INSTRUCTIONS FOR THE TASK:
Give back exactly the stretch of data below from the line holding "HSE results" through the line holding "top optical phonon: 394 cm-1", both ends included, and leave the remaining lines out.

STUDY MATERIAL:

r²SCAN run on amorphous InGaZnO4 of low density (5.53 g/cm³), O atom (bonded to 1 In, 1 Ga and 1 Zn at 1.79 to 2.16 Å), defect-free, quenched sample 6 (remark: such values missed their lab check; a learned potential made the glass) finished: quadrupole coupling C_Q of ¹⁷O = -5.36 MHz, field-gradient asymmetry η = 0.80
...
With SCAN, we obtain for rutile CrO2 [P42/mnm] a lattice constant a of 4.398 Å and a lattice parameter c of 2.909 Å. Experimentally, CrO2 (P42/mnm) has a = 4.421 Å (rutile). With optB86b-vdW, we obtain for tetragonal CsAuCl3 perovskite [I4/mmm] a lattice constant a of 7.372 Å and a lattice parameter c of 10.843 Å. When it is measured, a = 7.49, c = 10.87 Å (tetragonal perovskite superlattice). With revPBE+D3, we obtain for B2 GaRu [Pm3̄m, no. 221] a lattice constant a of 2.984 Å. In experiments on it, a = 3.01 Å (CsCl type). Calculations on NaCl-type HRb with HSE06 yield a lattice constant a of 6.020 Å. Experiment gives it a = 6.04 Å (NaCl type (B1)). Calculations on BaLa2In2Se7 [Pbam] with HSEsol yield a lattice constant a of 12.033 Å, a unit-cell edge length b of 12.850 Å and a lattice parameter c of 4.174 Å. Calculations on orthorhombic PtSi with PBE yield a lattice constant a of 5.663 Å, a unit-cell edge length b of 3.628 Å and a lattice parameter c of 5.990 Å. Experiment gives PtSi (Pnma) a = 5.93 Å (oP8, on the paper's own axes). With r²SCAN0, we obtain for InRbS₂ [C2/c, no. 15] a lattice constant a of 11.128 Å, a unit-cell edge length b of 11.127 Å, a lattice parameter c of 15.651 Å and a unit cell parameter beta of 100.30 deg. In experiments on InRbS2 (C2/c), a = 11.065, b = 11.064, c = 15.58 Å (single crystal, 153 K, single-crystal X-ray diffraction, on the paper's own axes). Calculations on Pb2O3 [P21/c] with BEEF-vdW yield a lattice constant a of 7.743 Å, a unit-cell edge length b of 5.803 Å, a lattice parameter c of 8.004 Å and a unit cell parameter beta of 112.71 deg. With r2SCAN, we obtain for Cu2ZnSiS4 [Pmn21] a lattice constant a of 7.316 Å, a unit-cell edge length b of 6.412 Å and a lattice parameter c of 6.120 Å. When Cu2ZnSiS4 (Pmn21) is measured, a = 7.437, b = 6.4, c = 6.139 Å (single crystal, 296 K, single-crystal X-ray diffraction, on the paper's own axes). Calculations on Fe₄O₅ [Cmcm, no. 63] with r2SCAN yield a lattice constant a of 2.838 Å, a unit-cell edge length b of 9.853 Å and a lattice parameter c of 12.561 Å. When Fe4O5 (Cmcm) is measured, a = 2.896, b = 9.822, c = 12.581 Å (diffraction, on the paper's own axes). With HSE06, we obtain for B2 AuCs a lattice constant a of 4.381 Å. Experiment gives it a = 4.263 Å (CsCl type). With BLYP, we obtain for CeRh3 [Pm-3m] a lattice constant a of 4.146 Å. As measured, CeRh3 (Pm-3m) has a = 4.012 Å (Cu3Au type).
* * *
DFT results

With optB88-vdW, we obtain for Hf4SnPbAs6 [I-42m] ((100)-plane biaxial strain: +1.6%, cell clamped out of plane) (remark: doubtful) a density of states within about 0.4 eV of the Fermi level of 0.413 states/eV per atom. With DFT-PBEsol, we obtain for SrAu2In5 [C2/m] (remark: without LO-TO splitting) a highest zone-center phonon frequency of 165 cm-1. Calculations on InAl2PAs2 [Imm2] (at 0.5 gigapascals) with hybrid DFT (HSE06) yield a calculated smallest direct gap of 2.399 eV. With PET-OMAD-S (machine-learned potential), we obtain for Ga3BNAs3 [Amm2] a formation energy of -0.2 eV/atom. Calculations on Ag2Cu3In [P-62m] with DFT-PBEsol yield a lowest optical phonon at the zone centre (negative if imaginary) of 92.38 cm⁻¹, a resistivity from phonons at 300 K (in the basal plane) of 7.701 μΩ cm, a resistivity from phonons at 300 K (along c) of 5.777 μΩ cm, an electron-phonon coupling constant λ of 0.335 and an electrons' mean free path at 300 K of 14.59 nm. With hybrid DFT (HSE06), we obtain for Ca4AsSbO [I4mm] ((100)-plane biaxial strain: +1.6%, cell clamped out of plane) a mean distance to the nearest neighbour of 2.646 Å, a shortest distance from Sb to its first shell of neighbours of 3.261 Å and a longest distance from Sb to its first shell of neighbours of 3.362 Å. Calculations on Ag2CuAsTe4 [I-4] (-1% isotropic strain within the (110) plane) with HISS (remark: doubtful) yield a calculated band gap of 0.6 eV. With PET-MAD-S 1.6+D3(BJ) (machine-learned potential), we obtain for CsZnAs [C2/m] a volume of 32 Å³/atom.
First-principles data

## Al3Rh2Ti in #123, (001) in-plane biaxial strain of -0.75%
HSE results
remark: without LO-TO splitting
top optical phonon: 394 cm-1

REPLY:
HSE results
remark: without LO-TO splitting
top optical phonon: 394 cm-1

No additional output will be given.